Going Beyond Pollution Attacks: Forcing Byzantine Clients to Code Correctly

Network coding achieves optimal throughput in multicast networks. However, throughput optimality \emph{relies} on the network nodes or routers to code \emph{correctly}. A Byzantine node may introduce junk packets in the network (thus polluting downstream packets and causing the sinks to receive the wrong data) or may choose coding coefficients in a way that significantly reduces the throughput of the network. Most prior work focused on the problem of Byzantine nodes polluting packets. However, even if a Byzantine node does not pollute packets, he can still affect significantly the throughput of the network by not coding correctly. No previous work attempted to verify if a certain node \emph{coded correctly using random coefficients} over \emph{all} of the packets he was supposed to code over. We provide two novel protocols (which we call PIP and Log-PIP) for detecting whether a node coded correctly over all the packets received (i.e., according to a random linear network coding algorithm). Our protocols enable any node in the network to examine a packet received from another node by running a "verification test". With our protocols, the worst an adversary can do and still pass the packet verification test is in fact equivalent to random linear network coding, which has been shown to be optimal in multicast networks.

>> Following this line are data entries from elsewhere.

Learned estimates of DFT results for possibly hypothetical materials (not first-principles results)

Compound & Symmetry & Method & Result \\
\hline
BaPtO₃ & P6₃mc, #186 & ML-r²SCAN shifted to the HSE06 gap & index of refraction at 589 nm for light polarized perpendicular to the c-axis 2.12 \\
chromium nickel phosphide CrNiP$_{2}$ & Pmc2$_{1}$ & ML-r²SCAN & C33 271 GPa \\
Ba$_{2}$BTe$_{2}$H$_{4}$S$_{4}$F$_{11}$ & Pmn2$_{1}$ & ML-r²SCAN & B/G ratio 2.12 \\
Sn2Pd2Ti & P4/mbm & ML-r²SCAN & mean imaginary dielectric constant ε₂ due to interband transitions at wavelengths of 800 to 2500 nm 41.0 \\
interface of Al$_{0.3125}$Ga$_{0.6875}$Sb with AlAs$_{0.5}$Sb$_{0.5}$ (substrate: GaSb(001)) & - & ML-HSE06+SOC & predicted E$_{g}$(first layer) 0.97 eV \\
strontium bismuth fluoride Sr$_{5}$Bi$_{3}$F & I4/mcm & ML-r²SCAN+rVV10 shifted to the HSE06 gap & n$_{∞}$ 3.29 \\
Bi$_{3}$AlB$_{2}$O$_{9}$ & Cmcm & ML-r²SCAN & predicted min. direct gap 2.89 eV \\
SiMnSe6 & C2 & ML-r²SCAN & atomisation energy per atom 3.27 eV/atom \\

MgMoO4 (magnesium molybdate) (P2/c), carbon at an interstitial site by an ML model of the study of a defect (r²SCAN, against HSE06's band edges, with one trapped carrier's self-interaction removed) (remark: further charges may be stable) => defect formation enthalpy at mid-gap EF under the growth conditions most favourable to the defect 0.55 eV
CuCsTe (C2/m) by ML-r²SCAN => formation enthalpy -0.69 eV/atom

Formula, Method, Remark, ΔE_form [eV/atom]
amorphous Si78Sr22 oxide, ML-r2SCAN meta-GGA, a learned potential made the glass, -3.0
amorphous As33Ge8Sb15Te32Se12, ML-r2SCAN+D3, a learned potential made the glass, 0.0
amorphous Ge26Si40Te34, ML-r2SCAN+D3, a learned potential made the glass, 0.0
"amorphous GeTaAlOxNy (Ge:Ta:Al = 43:41:16, O:N = 76:24)", ML-r2SCAN meta-GGA, a learned potential made the glass, -2.1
crystal; space group; system; method; remark; result
monoclinic InRb₃S₃; C2/m; sulfur vacancy, growth conditions most conducive to defect formation; ML-r²SCAN with HSE06 band edges; further charges may be stable; defect formation energy at mid-gap 0.78 eV
cubic K₂Te; Fm-3m; strontium on the potassium site; ML-HSE; further charges may be stable; ε(+1/0) − E_v 2.91 eV
trigonal AlY₂Cs₃F₁₂; P3₁; -; ML-r²SCAN; -; formation enthalpy -3.86 eV/atom
solid solution of hydrogen in tantalum at a temperature of 450 K; -; -; ML-r²SCAN; -; free energy change per solute atom on segregation from the bulk to grain boundaries -0.63 eV
Nd2GdNb3O12; C2/c; -; ML-r²SCAN, with HSE06's ε∞; -; total (electronic + ionic) dielectric constant 18.9
monoclinic Ga₃Al₄NaGe₃O₁₆; Cc; absolute temperature 300 K; ML-r²SCAN; -; monoisotopic lattice thermal conductivity 6.0 W m⁻¹ K⁻¹
melt-quenched amorphous S₀.₇₁Ga₀.₁₉As₀.₁; -; -; an ML model of a learned potential; -; density ρ 2.77 g/cm³
monoclinic Sb₂SiS₅ (3 1 -1); C2/c; -; ML-r²SCAN+rVV10; -; surface energy γ 0.21 J/m^2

Our protocols resist collusion among nodes and are applicable to a variety of settings. Our topology simulations show that the throughput in the worst case for our protocol is two to three times larger than the throughput in various adversarial strategies allowed by prior work. We implemented our protocols in C/C++ and Java, as well as incorporated them on the Android platform (Nexus One). Our evaluation shows that our protocols impose modest overhead.